But he is one of the one most favorite ones and this is as I said a continution exploration of the Biohazard storyline from Racoon City to ten years later. After the destruction of Racoon City the STARS team was trying to get evidence of what happened and take the fight to Umbrella. If the game story has them follow the origins of Umbrella’s biohazard research why wouldn’t they use one of the surviving team members.

As for the comment about the African born agent that appears to be the woman character who is your coop partner. That’s right there are two players the other one you pickup as a teammate is AI controlled and it’s the multiracial or light skinned attractive woman.

Comment #29: tootiredoftheright  on  06/21  at  11:53 PM

Which is, you know, pretty much exactly what the less enlightened Murkkkans tend to think of The Country That Is Africa.

Ha, good one. You know,I don’t care for the unenlightened as well.Maybe they should all be rounded up and taught not to be “SoH tEh StOoPiD!” I wish that all people could reach the level of intelligence that WE have, don’t you agree?
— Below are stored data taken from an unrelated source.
Relaxed structures: HfTiGe2

Films of HfTiGe2 with (010) faces were cut to different thicknesses. Each has the bulk's composition, and bare surfaces. Indices refer to the conventional cell of the ordered crystal (Amm2). The in-plane lattice was held at the bulk's, and all atoms relaxed.

HfTiGe2 (Amm2), relaxed in LDA (GPAW):
{"group": "Amm2", "cell": {"a": 7.421, "b": 3.759, "c": 4.719}, "sites": [["Ge", "4c", 0.2375, 0, 0.5516], ["Hf", "2b", 0.5, 0, 0.016], ["Ti", "2a", 0, 0, 0.0838]]}

The (010) surface of HfTiGe2 (Amm2), 3.8 Å film, relaxed in LDA (GPAW):
8
Lattice="4.7186 0 0 0 7.4202 0 0 0 14.8811" pbc="T T F"
Ge 4.566 1.895 6.348
Ge 4.566 5.526 6.348
Hf 2.464 3.71 6.379
Ti 1.602 0 6.654
Ti 3.961 0 8.227
Ge 2.206 1.895 8.533
Hf 0.105 3.71 8.502
Ge 2.206 5.526 8.533

The (010) surface of HfTiGe2 (Amm2), 5.6 Å film, relaxed in LDA (GPAW):
12
Lattice="4.7186 0 0 0 7.4202 0 0 0 16.7622" pbc="T T F"
Ge 4.378 1.752 6.355
Ge 4.378 5.668 6.355
Hf 2.548 3.71 6.476
Ti 1.615 0 6.788
Ti 4.251 0 8.381
Ge 2.336 1.87 8.381
Hf 0.114 3.71 8.381
Ge 2.336 5.55 8.381
Ti 1.615 0 9.974
Hf 2.548 3.71 10.286
Ge 4.378 1.752 10.407
Ge 4.378 5.668 10.407

The (010) surface of HfTiGe2 (Amm2), 7.5 Å film, relaxed in LDA (GPAW):
16
Lattice="4.7186 0 0 0 7.4202 0 0 0 18.6432" pbc="T T F"
Ge 4.228 1.665 6.368
Hf 2.479 3.71 6.382
Ge 4.228 5.756 6.368
Ti 1.593 0 6.696
Ge 2.347 1.857 8.328
Hf 0.131 3.71 8.302
Ge 2.347 5.564 8.328
Ti 4.325 0 8.563
Ti 1.966 0 10.08
Ge 4.706 1.857 10.315
Hf 2.491 3.71 10.341
Ge 4.706 5.564 10.315
Ti 3.952 0 11.947
Ge 1.868 1.665 12.276
Hf 0.12 3.71 12.261
Ge 1.868 5.756 12.276
Relaxed structures from a DFT study of a free-standing 0.64 nm thick (110) film of IrAl (Pm-3m); 3 atomic layers, with 7.9 H atoms/nm² adsorbed in an ordered layer on the top face

They can include metastable forms, forms that only their symmetry keeps from distorting, and reference structures, such as a clean host or a free molecule. Many lattices were held, and may come from another functional.

A film (3 Al, 1 H and 3 Ir atoms), relaxed in PBEsol:
7
Lattice="2.994 0 0 0 4.2341 0 0 0 19.2" pbc="T T F"
Al 1.503 2.162 7.268
Ir 0.006 0.044 7.498
Ir 0.006 2.201 9.449
Al 1.502 0.058 9.557
H 0.003 1.576 11.014
Ir 0.004 4.203 11.651
Al 1.501 2.155 12.184

A film (3 Al, 1 H and 3 Ir atoms), relaxed in PBEsol:
7
Lattice="2.994 0 0 0 4.2341 0 0 0 19.2" pbc="T T F"
Al 1.504 1.835 7.402
Ir 0.007 3.952 7.611
Al 1.502 3.958 9.617
Ir 0.005 1.841 9.655
Al 1.501 1.85 11.779
Ir 0.003 3.98 11.75
H 1.499 3.804 12.827

A film (3 Al, 1 H and 3 Ir atoms), relaxed in PBEsol:
7
Lattice="2.994 0 0 0 4.2341 0 0 0 19.2" pbc="T T F"
Al 1.608 2.172 7.337
Ir 0.111 0.062 7.494
Al 1.608 0.041 9.529
Ir 0.11 2.172 9.539
Ir 0.111 4.202 11.596
Al 1.608 2.094 11.731
H 0.117 0.597 13.097

A film (3 Al, 1 H and 3 Ir atoms), relaxed in PBEsol:
7
Lattice="2.994 0 0 0 4.2341 0 0 0 19.2" pbc="T T F"
Al 1.537 1.883 7.29
Ir 0.04 3.993 7.449
Ir 0.04 1.88 9.493
Al 1.537 4.011 9.485
Ir 0.04 4.083 11.551
Al 1.537 1.955 11.683
H 0.04 3.416 13.037

A film (3 Al, 1 H and 3 Ir atoms), relaxed in r2SCAN:
7
Lattice="2.994 0 0 0 4.2341 0 0 0 19.2" pbc="T T F"
Al 1.537 1.884 7.303
Ir 0.04 3.992 7.437
Ir 0.04 1.881 9.49
Al 1.537 4.013 9.486
Ir 0.04 4.081 11.559
Al 1.537 1.953 11.675
H 0.04 3.416 13.039

A film (3 Al, 1 H and 3 Ir atoms), relaxed in PBEsol:
7
Lattice="2.994 0 0 0 4.2341 0 0 0 19.2" pbc="T T F"
Al 1.506 2.122 7.278
Ir 0.009 0.005 7.487
Al 1.506 0.005 9.492
Ir 0.009 2.122 9.53
Ir 0.009 0.005 11.628
Al 1.506 2.122 11.655
H 1.506 0.005 12.713

A film (3 Al, 1 H and 3 Ir atoms), relaxed in r2SCAN:
7
Lattice="2.994 0 0 0 4.2341 0 0 0 19.2" pbc="T T F"
Al 1.506 2.122 7.286
Ir 0.009 0.005 7.478
Al 1.506 0.005 9.487
Ir 0.009 2.122 9.532
Ir 0.009 0.005 11.636
Al 1.506 2.122 11.646
H 1.506 0.005 12.718
Relaxed structures from a DFT study of the aqueous cleavage of the Ge-Ge bond of GeH3-GeH3 (a cluster model of germanium) by OH⁻; 3 further explicit waters

They can include metastable forms and fragments. Learned potentials proposed many of the starting structures.

The reactants' complex (2 Ge, 13 H and 4 O atoms, charge -1, singlet), relaxed in B3LYP-D4 in a continuum of water:
19
pbc="F F F"
Ge 2.152 0.011 -1.568
Ge 1.239 1.659 -0.031
O 0.482 -2.097 1.428
O -2.165 1.448 1.992
O -1.812 -0.933 0.984
O -1.772 -0.677 -1.615
H 2.107 0.536 -3.018
H 3.621 -0.303 -1.214
H 1.355 -1.31 -1.514
H 2.088 2.947 -0.077
H 1.246 1.128 1.415
H -0.209 2.027 -0.411
H 0.951 -2.03 0.583
H -1.617 2.017 1.433
H -2.035 0.515 1.605
H -0.417 -1.652 1.256
H -2.537 -1.525 1.23
H -1.79 -0.79 -0.603
H -0.888 -0.974 -1.878

The products' complex (2 Ge, 13 H and 4 O atoms, charge -1, singlet), relaxed in B3LYP-D4 in a continuum of water:
19
pbc="F F F"
Ge 1.305 1.344 0.835
Ge 0.87 -1.279 -2.434
O -0.284 0.562 0.887
O -1.972 1.118 -1.023
O -0.346 -2.02 1.252
O -1.776 1.162 2.951
H 2.421 0.313 1.141
H 1.559 1.954 -0.567
H 1.374 2.478 1.892
H 0.405 0.126 -2.852
H -0.333 -2.086 -1.916
H 1.475 -1.999 -3.654
H -0.298 -1.019 1.09
H -1.293 0.906 -0.299
H 1.93 -1.164 -1.328
H -1.572 0.777 -1.836
H -0.259 -2.411 0.371
H -1.185 0.93 2.16
H -2.021 0.307 3.333

An intermediate (2 Ge, 13 H and 4 O atoms, charge -1, singlet), relaxed in B3LYP-D4 in a continuum of water:
19
pbc="F F F"
Ge -2.658 0.664 1.1
Ge 1.793 0.032 1.747
O -1.12 0.362 0.161
O 1.839 -0.546 -2.015
O -0.607 -1.755 -1.471
O 0.108 1.749 -1.933
H -3.735 0.74 0.012
H -2.497 1.989 1.863
H -2.874 -0.519 2.058
H 2.279 -1.194 2.654
H 2.88 -0.254 0.593
H 2.708 1.113 2.491
H -0.882 -1.036 -0.846
H 2.245 -0.448 -1.133
H -0.313 0.299 0.753
H 1.023 -1.072 -1.841
H -0.556 -2.554 -0.925
H -0.425 1.372 -1.198
H 0.79 1.059 -2.072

Comment #30: 705341612985  on  06/22  at  12:00 AM

It’s from Japan.  Japan’s a really backwards country.  Dead serious.

Comment #31: Damian  on  06/22  at  12:04 AM

Japanese people have a hard time seeing racism.  Racial profiling is A-OK, and if you’re stopped for the crime of being white, black, or non-Japanese Asian, then there’s little you can do about it.  They just want to make sure you’re not a Russian/African/Filipino, because you know, they’re always illegals and they cause all the crime in Japan, and blah blah blah.  And when they stop you and find out you’re American, Australian, British, or from some “good” country, they get much more friendly.  I’ve heard this story a dozen times.  From blacks, whites, and Asians.  And it always resolves in something like, “Oh, Australia!  I love Australia!  Kangaroo!”  After they’ve stopped you and wasted 10 minutes of your day (especially if they have to check your bike registry).

Some people here are firmly convinced that racism is something that exists in OTHER countries, like the US, and that the homogeneity of Japan means there’s no racism.  They see nothing problematic with Little Black Sambo and other stereotypical depictions of other people.  It’s the scary black man with huge pink lips, the squinty, buck-toothed Chinese, the white guy with the giant nose.  (Some people don’t believe I’m American because my nose is too small.  And my boobs are too small.  Go figure with that one.)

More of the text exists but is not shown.